While only a temporary fix for now, signage introducing museum visitors to the “Philip Johnson Galleries” where the Reconstructions exhibition is being held is now covered with a large collaborative textile piece created by the ten participants featured in exhibition, all members of the nonprofit Black Reconstructive Collective (BRC). As first reported by Hyperallergic, the Johnson signage will be obscured through the run of Reconstructions. (You can read Jess Myers’ preview of the exhibition for AN here).
“To move forward with the exhibition thoughtfully, honoring the communities that the artists and their works represent, we feel it’s appropriate to respect the exhibition design suggestion and cover the signage with Johnson’s name outside the Architecture and Design galleries on an interim basis,” elaborated the MoMA statement. “The work is printed on denim and visualizes the BRC’s Manifesting Statement, which imagines how Black architects, designers, and artists move forward.”
As Felecia Davis, a founding member and executive officer of BRC, explained to AN in an email, the collaborative work—the only group work featured in Reconstructions—was originally planned to be installed elsewhere within the gallery.
“The decision to cover Philip Johnson’s name with the BRC manifesting textile came about after the BRC met as a group to decide how to remove Johnson’s legacy from our show to ensure the focus of the show was Blackness and Architecture in American, not Philip Johnson,” said Davis, who is an associate professor at the Stuckeman Center for Design Computing in the School of Architecture and Landscape Architecture at Pennsylvania State University and director of SOFTLAB@PSU.

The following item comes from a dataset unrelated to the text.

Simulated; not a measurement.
{"formula": "Ti4CuN2", "space_group": "Cmcm", "property": "plasma frequency and Fermi velocity", "method": {"name": "r²SCAN", "program": "The DFT code and BoltzTraP2 26.3.1", "known_error": "In our tests on 28 metals, its plasma frequencies missed the measured ones by 13% in the median and were mostly too high, most of all in the magnets Fe and FeSn, at 1.7 and 2.6 times the measured."}, "notes": ["BoltzTraP2 interpolated the bands from 564 irreducible k-points. The sums over the Fermi surface are at 300 K, without spin–orbit coupling. The plasma frequency is Drude's, unscreened. All electrons are taken to have one mean free path λ, which isn't calculated. Correlations that make electrons heavier are left out."], "values": {"plasma_frequency_eV": 3.01, "rms_fermi_velocity_1e5_m_per_s": 2.93, "resistivity_times_mean_free_path_1e-16_ohm_m2": 16.6, "lowest_plasma_frequency_eV": 2.56, "highest_plasma_frequency_eV": 3.69, "resistivity_times_mean_free_path_along_best_axis_1e-16_ohm_m2": 11.5, "resistivity_times_mean_free_path_along_worst_axis_1e-16_ohm_m2": 22.3}, "structure": {"cell": {"a": 3.05, "b": 10.241, "c": 10.756}, "sites": [["Ti", "4a", 0, 0, 0], ["Ti", "4c", 0, 0.4213, 0.25], ["Ti", "8f", 0, 0.2602, 0.606], ["Cu", "4c", 0, 0.1137, 0.25], ["N", "8f", 0, 0.3663, 0.0606]], "relaxed_in": "r²SCAN", "starting_structure": "a calculated one from the Alexandria database"}, "ground_state": {"method": "r²SCAN", "program": "dft", "energy_above_hull_meV_per_atom": 0, "magnetic_order": "none"}, "notes_on_the_results": {"notes": ["The plasma frequency is 3.69 eV along a, 2.63 along c and 2.56 along b, with a root mean square of 3.01. On their own k-mesh, these sums have 0.49 states per eV and atom at the Fermi level.", "The resistivity times λ is 11.5 × 10⁻¹⁶ Ω m² along a, 20.7 along c and 22.3 along b, with a harmonic mean of 16.6."]}, "run_times": {"this_property": ["r²SCAN single point with band energies, 5 runs (14 atoms, 324 k-points): from 9 s (bands at 96 k-points) to 25 s (bands at 564 k-points) on 16 vCPUs (AMD EPYC), summing to 80 s.", "BoltzTraP2, band interpolation and Boltzmann transport, 3 runs (14 atoms): from 3 s (7 bands, 96 irreducible k-points) to 3 s (8 bands, 564 irreducible k-points) on 4 vCPUs (AMD EPYC), summing to 9 s.", "Together these used 22 vCPU-minutes."]}}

“We saw his name at the entry to our exhibition galleries and decided to cover it with our textile so that it would not be the announcement to our work. In this way the textile was made quite useful. It was not planned for that,” Davis added. “We then met with MoMA, actually during the insurrection in D.C. MoMA was supportive of the covering idea.”
The “allegations against Johnson” mentioned by MoMA don’t exactly spring from a newfound revelation, as the fascist leanings of the inaugural Pritzker Prize laureate and former MoMA trustee-slash-patron-slash-curator are the stuff of abhorrent legend. Noting Johnson’s “widely documented white supremacist views and activities,” a November 27 open letter addressed in part to MoMA not only called for the honorific use of his name to cease but further detailed the architect’s worldview—a worldview that, per the letter, renders him “an inappropriate namesake within any educational or cultural institution that purports to serve a wide public.”

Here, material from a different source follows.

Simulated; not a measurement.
{"formula": "Ca2YMg9", "space_group": "R-3m", "property": "orbital make-up of the electronic states", "method": {"name": "r²SCAN, with Löwdin's projections of the states", "program": "our DFT code", "known_error": "In our tests on 61 crystals, our DFT code and VASP agreed within 0.05 eV on a centre and 1 point on a share nine times in ten, but another choice of orbitals often changes a share by 10 to 60% of itself, and typically moves a centre by 0.1 eV, or by 0.3 for an early metal's d and 0.7 for a metal's p."}, "notes": ["Our DFT code projects the states on free atoms' orbitals, made orthogonal by Löwdin's method, and our own script averages over energy, so counts and shares are approximate.", "A shell's centre is the mean energy of the middle 80% of its filled states, over all its element's atoms, and its marks are the means around their 10% and 90% points. Its count includes its share of the bonds, so a formally empty shell has one too.", "Energies are from the Fermi level, and states are counted down to −17 eV. A shell may have gaps between its marks, so its centre is a mean and needn't be a level. Weight in a distant band can pull a mark far out, and the centre too.", "Densities of states are of both spins, and are converged to about 5%, except beside narrow peaks and in dips. Those at the Fermi level are averaged over about 0.1 eV, so beside a steep edge they take in its tail.", "The empty d shell of Ca is projected on for the shares, and not for the counts.", "The d shells of Ca and Y are wide enough to take in part of the neighbours' states, so their weight in the filled states and at the Fermi level can be too high."], "caution": "Some of these results are doubtful; see the notes after them.", "values": {"filled_shells": {"Y 4d": {"electrons_per_atom": 2.5, "centre_eV": -1.09, "lower_mark_eV": -3.3, "upper_mark_eV": -0.2}}, "states_at_the_fermi_level_per_eV_per_atom": 0.56, "mean_states_per_eV_per_atom_in_ranges_from_the_fermi_level": {"−1.5 to 0 eV": 0.55, "−0.3 to 0 eV": 0.65, "0 to 0.3 eV": 0.51, "0 to 1.5 eV": 0.55}, "shares_at_the_fermi_level_percent": {"Y 4d": 23, "Ca 3d": 22, "the rest": 55}, "states_at_the_fermi_level_per_eV_per_atom_of_its_element": {"Ca 3d": 0.76, "Y 4d": 1.56}}, "structure": {"cell": {"a": 6.109, "c": 29.507}, "sites": [["Ca", "6c", 0, 0, 0.1415], ["Y", "3a", 0, 0, 0], ["Mg", "3b", 0, 0, 0.5], ["Mg", "6c", 0, 0, 0.3336], ["Mg", "18h", 0.1654, 0.8346, 0.2511]], "relaxed_in": "r²SCAN", "starting_structure": "a calculated one from the Alexandria database"}, "ground_state": {"method": "r²SCAN", "program": "our DFT code", "energy_above_hull_meV_per_atom": 35, "magnetic_order": "none"}, "notes_on_the_results": {"notes": ["Within 1.5 eV of the Fermi level the density of states, per eV and atom and averaged over about 0.1 eV, is highest (0.85) at +0.70 eV. It stays above half of that from −1.43 to +0.93 eV. Within 1.5 eV of the Fermi level it is lowest (0.34) at the lower end of that range.", "The rest of the states lies in shells that aren't named, such as most elements' outer s, or in no orbital, as between the atoms. At the Fermi level it is so large that the named shells are a poor description. Most metals' empty p shells aren't projected on, so their neighbours' counts and shares take in part of that weight."]}, "run_times": {"this_property": ["Our DFT code, r²SCAN single point with density of states, 2 runs (12 atoms, 7×7×7 k-mesh, 13×13×13 k-mesh for the density of states): 29 s each on 16 vCPUs (AMD EPYC).", "Of these, the runs added for the analysis of the shells (methods run: r²SCAN) used 7.7 vCPU-minutes.", "Of these, the runs added for the analysis of the Fermi level (methods run: r²SCAN) used 7.7 vCPU-minutes.", "A calculation may also rest on runs that weren't added for it."]}}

“There is a role for Johnson’s architectural work in archives and historic preservation,” the letter said. “However, naming titles and spaces inevitably suggests that the honoree is a model for curators, administrators, students and others who participate in these institutions.”
Initiated and first published by the Johnson Study Group, the letter was initially signed by a total of 31 artists, architects, designers, and educators including the aforementioned seven BRC members. They include, in addition to Davis, Sekou Cooke, Emanuel Admassu, Olalekan Jeyifous, Germane Barnes, J. Yolande Daniels, and V. Mitch McEwen, an architect and educator who is also a member of the largely anonymous Johnson Study Group.

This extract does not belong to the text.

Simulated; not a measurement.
{"formula": "CrPO2", "space_group": "P2/c", "property": "altermagnetism and spin splitting", "method": {"name": "r²SCAN+U (U = 1 eV on Cr)", "program": "dft", "known_error": "Its classing of a given order agreed with a second analysis for all 137 antiferromagnets in our tests, so it is as sure as the calculated order and structure."}, "notes": ["In the calculated order, spins are opposed in all of the Cr–Cr pairs at 2.88 Å and in none at 2.98 Å. The real crystal's pattern can be another.", "The remaining notes are on the crystal's structure and ground state.", "r²SCAN+U can choose the wrong magnetic order, or give one to a crystal that really has none."], "caution": "The crystal's structure or ground state is in some doubt; see the notes after the results.", "values": {"is_altermagnet": false, "largest_spin_moment_within_a_sphere_μB": 2.39}, "structure": {"cell": {"a": 6.327, "b": 2.873, "c": 5.105, "beta": 106.2}, "sites": [["Cr", "2e", 0, 0.2318, 0.25], ["P", "2f", 0.5, 0.6462, 0.25], ["O", "4g", 0.1726, 0.277, 0.6397]], "relaxed_in": "r²SCAN+U (U = 1 eV on Cr)", "starting_structure": "a calculated one from the Alexandria database"}, "ground_state": {"method": "r²SCAN+U", "program": "dft", "energy_above_hull_meV_per_atom": 444, "magnetic_order": "antiferromagnetic"}, "notes_on_the_results": {"notes": ["It isn't an altermagnet, since a translation takes one spin's atoms to the other's, which makes the two spins' bands the same at every k-point. None of the orders that were searched is one.", "The remaining notes are on the crystal's structure and ground state.", "The crystal's relaxation began in space group R-3m with 4 atoms in the primitive cell, and didn't keep that symmetry.", "Another structure of this formula, one from Alexandria in space group C2/m, lies 107 meV per atom below the crystal.", "Against the structure on which the magnetic orders were first compared, the lowest one's relaxation strains the crystal by up to 2.3% and shifts atoms by up to 0.31 Å.", "The crystal comes out as a metal with its U, which suits insulators: a U favours moments, and an order of charges or orbitals that would open a gap can be missed."]}}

In addition to MoMA, the letter was also addressed to Johnson’s alma mater, the Harvard Graduate School of Design (GSD). Just days after the Johnson Study Group letter was published and shared throughout architecture and design media, Harvard GSD dean Sara Whiting responded with her own letter stating that a Cambridge residence designed by Johnson while a graduate student would no longer be referred to using his surname. The GSD-owned property does not name Johnson on any sort of signage and, according to Whiting’s letter, “doesn’t have an official name on record, although it is usually referred to as the Thesis House, or the Philip Johnson Thesis House, or some variation.”
“But I fully agree with your strong point about the power of institutional naming, and the integrity and legitimacy it confers,” added Whiting. “And so we are taking steps to officially recognize the house within the university as simply ‘9 Ash Street’–the house’s physical address.”
Back at MoMA, one of the more conspicuous reminders of Johnson’s ties with the museum will be out of public view until May 31 when, as mentioned, Reconstructions closes. As detailed in the MoMA statement, the signage-obscuring work created by the BRC measures ten-feet-by-ten-feet and is the first work created for the exhibition that guests will see before entering the design galleries.
“We hope that the MoMA board will support the meaning of the act of covering and the content written on the cover and permanently remove his name from their galleries,” said Davis.
This article has been amended to include further insight from BRC member Felecia Davis.